→ What you are asked to do
Each line of the data below from the one holding "DFT (r2SCAN) run on ReOs6" to the one holding "r2SCAN+rVV10 run on MgAl2Ge2N4", inclusive, is to be reproduced exactly; no other line belongs in the answer.

===

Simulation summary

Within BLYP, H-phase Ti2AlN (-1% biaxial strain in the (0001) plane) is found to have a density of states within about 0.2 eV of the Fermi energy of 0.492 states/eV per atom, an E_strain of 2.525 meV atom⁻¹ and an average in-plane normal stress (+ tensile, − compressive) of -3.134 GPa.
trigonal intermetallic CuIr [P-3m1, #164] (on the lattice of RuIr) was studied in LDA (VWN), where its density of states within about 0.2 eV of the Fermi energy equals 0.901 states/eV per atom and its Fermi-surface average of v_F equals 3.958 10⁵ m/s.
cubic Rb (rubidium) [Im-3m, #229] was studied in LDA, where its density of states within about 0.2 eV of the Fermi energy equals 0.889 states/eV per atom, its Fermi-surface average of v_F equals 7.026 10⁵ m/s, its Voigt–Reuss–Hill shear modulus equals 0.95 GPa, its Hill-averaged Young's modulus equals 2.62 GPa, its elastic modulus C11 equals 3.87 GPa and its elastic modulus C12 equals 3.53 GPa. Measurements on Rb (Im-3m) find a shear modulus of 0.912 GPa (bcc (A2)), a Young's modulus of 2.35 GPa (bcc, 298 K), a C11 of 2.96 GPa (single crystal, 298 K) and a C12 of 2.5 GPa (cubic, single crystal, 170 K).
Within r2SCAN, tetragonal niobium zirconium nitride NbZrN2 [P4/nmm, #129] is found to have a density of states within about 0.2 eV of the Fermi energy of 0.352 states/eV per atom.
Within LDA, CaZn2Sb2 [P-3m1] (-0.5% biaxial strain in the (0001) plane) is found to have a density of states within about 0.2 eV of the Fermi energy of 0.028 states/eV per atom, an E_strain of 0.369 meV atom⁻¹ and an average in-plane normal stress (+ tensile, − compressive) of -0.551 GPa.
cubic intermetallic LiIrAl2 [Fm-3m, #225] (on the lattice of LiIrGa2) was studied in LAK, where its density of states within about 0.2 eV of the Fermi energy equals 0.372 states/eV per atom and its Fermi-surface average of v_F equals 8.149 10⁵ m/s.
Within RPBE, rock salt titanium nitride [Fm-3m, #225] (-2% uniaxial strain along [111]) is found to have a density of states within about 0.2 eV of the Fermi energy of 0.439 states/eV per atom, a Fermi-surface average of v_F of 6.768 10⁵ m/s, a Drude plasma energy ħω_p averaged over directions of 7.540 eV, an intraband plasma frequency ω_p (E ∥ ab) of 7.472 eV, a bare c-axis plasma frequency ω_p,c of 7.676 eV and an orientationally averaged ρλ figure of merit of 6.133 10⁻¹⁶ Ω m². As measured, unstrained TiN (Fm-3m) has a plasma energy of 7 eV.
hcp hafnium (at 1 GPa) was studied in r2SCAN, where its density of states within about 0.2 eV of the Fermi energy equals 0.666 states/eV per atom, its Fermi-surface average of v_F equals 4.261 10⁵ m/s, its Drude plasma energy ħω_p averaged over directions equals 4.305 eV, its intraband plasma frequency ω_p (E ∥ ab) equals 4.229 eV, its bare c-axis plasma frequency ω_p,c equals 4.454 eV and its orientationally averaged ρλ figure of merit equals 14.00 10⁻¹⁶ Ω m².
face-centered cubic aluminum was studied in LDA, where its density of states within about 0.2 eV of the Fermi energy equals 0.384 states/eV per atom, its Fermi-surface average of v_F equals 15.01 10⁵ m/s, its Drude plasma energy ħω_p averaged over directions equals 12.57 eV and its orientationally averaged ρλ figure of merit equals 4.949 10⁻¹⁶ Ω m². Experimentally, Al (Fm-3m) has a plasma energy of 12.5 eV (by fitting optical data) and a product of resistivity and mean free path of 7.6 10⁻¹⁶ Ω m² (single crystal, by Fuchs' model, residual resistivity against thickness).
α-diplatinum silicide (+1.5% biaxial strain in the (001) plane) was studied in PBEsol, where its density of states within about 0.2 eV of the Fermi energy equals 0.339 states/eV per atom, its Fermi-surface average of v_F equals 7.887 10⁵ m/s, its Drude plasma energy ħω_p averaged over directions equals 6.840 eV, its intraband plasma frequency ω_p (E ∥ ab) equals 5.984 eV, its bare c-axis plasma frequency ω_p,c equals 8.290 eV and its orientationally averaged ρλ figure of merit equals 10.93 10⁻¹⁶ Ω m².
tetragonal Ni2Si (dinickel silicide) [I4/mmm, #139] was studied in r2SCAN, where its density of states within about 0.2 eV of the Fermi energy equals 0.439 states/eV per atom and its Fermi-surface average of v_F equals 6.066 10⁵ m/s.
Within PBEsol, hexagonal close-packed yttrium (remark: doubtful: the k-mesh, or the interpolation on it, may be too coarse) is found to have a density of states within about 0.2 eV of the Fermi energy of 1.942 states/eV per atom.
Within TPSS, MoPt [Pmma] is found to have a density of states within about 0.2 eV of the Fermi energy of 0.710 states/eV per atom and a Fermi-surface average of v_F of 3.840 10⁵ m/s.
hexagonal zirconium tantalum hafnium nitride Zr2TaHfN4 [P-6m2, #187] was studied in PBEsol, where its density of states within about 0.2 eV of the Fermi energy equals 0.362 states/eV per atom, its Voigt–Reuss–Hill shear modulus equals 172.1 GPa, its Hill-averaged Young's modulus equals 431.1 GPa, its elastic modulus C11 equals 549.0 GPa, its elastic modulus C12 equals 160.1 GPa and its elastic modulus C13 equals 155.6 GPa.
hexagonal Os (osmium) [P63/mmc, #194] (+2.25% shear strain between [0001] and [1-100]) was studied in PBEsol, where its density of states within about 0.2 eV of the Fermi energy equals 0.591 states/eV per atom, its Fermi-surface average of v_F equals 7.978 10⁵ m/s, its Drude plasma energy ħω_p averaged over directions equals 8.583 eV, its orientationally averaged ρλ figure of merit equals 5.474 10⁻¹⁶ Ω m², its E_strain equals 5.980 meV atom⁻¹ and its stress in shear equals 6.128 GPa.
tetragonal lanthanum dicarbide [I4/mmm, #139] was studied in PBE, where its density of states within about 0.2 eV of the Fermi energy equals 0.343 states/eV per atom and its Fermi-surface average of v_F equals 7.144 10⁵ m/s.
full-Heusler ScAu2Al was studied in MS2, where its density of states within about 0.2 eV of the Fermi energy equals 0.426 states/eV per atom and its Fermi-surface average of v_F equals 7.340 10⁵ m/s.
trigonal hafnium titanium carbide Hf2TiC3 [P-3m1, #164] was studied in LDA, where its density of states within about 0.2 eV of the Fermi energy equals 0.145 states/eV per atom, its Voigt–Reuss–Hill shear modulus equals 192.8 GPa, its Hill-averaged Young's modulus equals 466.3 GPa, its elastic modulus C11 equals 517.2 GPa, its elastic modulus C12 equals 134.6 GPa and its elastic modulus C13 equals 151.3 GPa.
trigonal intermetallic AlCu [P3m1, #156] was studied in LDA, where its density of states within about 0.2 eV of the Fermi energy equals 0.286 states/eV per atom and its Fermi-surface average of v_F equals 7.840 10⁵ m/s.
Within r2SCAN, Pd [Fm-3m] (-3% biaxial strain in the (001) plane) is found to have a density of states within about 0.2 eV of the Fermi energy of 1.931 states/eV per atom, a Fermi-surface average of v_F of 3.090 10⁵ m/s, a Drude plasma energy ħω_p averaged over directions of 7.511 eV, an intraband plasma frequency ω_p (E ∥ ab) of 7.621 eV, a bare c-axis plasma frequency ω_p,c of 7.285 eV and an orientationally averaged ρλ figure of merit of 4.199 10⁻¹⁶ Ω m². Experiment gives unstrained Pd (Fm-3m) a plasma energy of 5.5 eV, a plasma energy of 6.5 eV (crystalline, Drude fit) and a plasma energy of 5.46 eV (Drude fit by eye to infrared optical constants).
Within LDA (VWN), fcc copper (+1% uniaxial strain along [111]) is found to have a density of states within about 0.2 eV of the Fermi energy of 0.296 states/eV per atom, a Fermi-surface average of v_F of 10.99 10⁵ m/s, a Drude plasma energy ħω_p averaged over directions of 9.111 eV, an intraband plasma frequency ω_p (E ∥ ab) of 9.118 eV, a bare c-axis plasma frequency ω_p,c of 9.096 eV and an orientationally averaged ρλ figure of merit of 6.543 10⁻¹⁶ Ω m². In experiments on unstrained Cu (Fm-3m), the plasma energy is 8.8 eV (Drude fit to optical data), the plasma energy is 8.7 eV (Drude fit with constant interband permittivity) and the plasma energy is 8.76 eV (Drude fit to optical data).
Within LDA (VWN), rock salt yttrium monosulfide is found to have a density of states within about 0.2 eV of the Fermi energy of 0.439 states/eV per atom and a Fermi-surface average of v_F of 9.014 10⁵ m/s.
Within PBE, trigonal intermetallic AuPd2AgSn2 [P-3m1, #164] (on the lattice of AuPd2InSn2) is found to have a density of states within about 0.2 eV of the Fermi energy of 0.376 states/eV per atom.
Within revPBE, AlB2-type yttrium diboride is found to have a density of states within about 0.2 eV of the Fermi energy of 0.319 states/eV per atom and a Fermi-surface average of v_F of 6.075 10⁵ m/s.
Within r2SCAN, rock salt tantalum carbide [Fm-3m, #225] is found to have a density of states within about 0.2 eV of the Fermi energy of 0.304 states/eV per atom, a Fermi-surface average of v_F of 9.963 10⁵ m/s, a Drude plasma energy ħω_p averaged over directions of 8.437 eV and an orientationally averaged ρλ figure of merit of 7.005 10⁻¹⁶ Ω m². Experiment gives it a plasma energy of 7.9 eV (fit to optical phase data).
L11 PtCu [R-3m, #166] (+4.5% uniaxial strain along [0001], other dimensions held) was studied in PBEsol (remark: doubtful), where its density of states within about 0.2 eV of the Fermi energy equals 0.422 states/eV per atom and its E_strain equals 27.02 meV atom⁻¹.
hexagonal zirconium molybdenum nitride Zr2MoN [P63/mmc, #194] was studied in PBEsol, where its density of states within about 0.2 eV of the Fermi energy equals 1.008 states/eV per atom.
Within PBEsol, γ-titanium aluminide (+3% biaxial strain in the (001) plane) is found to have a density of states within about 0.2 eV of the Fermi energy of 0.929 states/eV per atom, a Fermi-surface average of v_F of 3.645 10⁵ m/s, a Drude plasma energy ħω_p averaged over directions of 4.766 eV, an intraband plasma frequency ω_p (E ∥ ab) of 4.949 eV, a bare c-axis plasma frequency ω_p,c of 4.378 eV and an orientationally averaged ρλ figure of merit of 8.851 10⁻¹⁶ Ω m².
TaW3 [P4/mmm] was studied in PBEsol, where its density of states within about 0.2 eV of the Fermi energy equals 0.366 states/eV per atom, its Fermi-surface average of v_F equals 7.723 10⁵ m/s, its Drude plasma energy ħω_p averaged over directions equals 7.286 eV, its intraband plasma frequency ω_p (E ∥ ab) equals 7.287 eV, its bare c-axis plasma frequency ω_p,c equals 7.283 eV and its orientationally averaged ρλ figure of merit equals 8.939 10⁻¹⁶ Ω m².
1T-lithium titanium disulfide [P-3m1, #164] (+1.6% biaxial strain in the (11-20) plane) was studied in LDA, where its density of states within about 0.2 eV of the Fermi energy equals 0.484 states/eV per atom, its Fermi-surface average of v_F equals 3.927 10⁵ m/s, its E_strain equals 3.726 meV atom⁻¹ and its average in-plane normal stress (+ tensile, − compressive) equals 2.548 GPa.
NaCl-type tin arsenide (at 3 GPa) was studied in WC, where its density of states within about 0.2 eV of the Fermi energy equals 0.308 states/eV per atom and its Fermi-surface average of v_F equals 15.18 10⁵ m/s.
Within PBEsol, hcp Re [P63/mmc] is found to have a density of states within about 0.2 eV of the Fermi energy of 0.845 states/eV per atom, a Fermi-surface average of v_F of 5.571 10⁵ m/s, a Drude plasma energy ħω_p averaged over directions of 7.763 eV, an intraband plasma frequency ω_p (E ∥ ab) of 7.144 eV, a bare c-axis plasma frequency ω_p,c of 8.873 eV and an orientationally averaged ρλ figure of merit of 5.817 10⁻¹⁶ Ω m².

===

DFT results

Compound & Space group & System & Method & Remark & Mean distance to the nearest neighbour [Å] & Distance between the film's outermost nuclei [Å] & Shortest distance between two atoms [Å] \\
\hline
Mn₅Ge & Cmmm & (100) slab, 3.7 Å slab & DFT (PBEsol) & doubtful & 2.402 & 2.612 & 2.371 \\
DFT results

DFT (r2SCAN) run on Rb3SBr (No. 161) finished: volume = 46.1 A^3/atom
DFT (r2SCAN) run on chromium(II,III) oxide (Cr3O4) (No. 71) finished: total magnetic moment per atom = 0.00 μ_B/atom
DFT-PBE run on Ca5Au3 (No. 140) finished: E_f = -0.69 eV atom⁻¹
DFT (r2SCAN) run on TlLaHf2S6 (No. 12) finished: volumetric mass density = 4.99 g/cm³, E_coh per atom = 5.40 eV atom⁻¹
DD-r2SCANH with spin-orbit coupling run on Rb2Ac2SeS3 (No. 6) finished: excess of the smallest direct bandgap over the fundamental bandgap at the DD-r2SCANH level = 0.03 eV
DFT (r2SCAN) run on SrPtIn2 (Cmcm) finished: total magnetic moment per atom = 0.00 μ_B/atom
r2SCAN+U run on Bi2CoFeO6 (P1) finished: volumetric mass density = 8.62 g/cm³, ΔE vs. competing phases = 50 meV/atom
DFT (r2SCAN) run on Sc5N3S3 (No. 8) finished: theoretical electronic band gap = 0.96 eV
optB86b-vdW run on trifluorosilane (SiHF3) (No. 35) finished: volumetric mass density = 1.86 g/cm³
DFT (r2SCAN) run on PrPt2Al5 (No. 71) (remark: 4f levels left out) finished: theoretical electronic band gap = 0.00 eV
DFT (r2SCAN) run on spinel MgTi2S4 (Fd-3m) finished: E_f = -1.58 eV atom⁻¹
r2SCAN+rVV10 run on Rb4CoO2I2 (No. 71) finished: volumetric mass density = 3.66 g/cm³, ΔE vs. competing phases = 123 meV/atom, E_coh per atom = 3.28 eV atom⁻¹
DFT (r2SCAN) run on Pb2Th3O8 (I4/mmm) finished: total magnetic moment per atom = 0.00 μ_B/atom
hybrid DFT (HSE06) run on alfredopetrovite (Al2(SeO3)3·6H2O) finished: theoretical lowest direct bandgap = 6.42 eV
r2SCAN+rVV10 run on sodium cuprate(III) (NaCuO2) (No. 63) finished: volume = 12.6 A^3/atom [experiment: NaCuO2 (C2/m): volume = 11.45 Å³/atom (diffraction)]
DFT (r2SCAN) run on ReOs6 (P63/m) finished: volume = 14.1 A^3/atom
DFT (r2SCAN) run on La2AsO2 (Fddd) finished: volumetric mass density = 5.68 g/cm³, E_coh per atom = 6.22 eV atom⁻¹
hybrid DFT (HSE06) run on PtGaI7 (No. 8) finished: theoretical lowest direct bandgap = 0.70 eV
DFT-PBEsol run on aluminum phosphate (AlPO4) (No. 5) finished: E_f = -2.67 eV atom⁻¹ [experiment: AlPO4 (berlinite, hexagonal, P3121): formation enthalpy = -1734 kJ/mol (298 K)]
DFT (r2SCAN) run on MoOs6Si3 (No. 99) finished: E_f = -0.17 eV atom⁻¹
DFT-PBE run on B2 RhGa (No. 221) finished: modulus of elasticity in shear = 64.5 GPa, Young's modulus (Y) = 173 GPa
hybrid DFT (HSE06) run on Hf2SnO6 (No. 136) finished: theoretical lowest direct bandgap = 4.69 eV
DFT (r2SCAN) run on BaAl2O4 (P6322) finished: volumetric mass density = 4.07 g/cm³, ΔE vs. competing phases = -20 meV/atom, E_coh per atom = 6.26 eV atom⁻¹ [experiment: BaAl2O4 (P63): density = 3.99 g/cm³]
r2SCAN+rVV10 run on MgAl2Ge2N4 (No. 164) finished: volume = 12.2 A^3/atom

===

→ Result of the exercise
DFT (r2SCAN) run on ReOs6 (P63/m) finished: volume = 14.1 A^3/atom
DFT (r2SCAN) run on La2AsO2 (Fddd) finished: volumetric mass density = 5.68 g/cm³, E_coh per atom = 6.22 eV atom⁻¹
hybrid DFT (HSE06) run on PtGaI7 (No. 8) finished: theoretical lowest direct bandgap = 0.70 eV
DFT-PBEsol run on aluminum phosphate (AlPO4) (No. 5) finished: E_f = -2.67 eV atom⁻¹ [experiment: AlPO4 (berlinite, hexagonal, P3121): formation enthalpy = -1734 kJ/mol (298 K)]
DFT (r2SCAN) run on MoOs6Si3 (No. 99) finished: E_f = -0.17 eV atom⁻¹
DFT-PBE run on B2 RhGa (No. 221) finished: modulus of elasticity in shear = 64.5 GPa, Young's modulus (Y) = 173 GPa
hybrid DFT (HSE06) run on Hf2SnO6 (No. 136) finished: theoretical lowest direct bandgap = 4.69 eV
DFT (r2SCAN) run on BaAl2O4 (P6322) finished: volumetric mass density = 4.07 g/cm³, ΔE vs. competing phases = -20 meV/atom, E_coh per atom = 6.26 eV atom⁻¹ [experiment: BaAl2O4 (P63): density = 3.99 g/cm³]
r2SCAN+rVV10 run on MgAl2Ge2N4 (No. 164) finished: volume = 12.2 A^3/atom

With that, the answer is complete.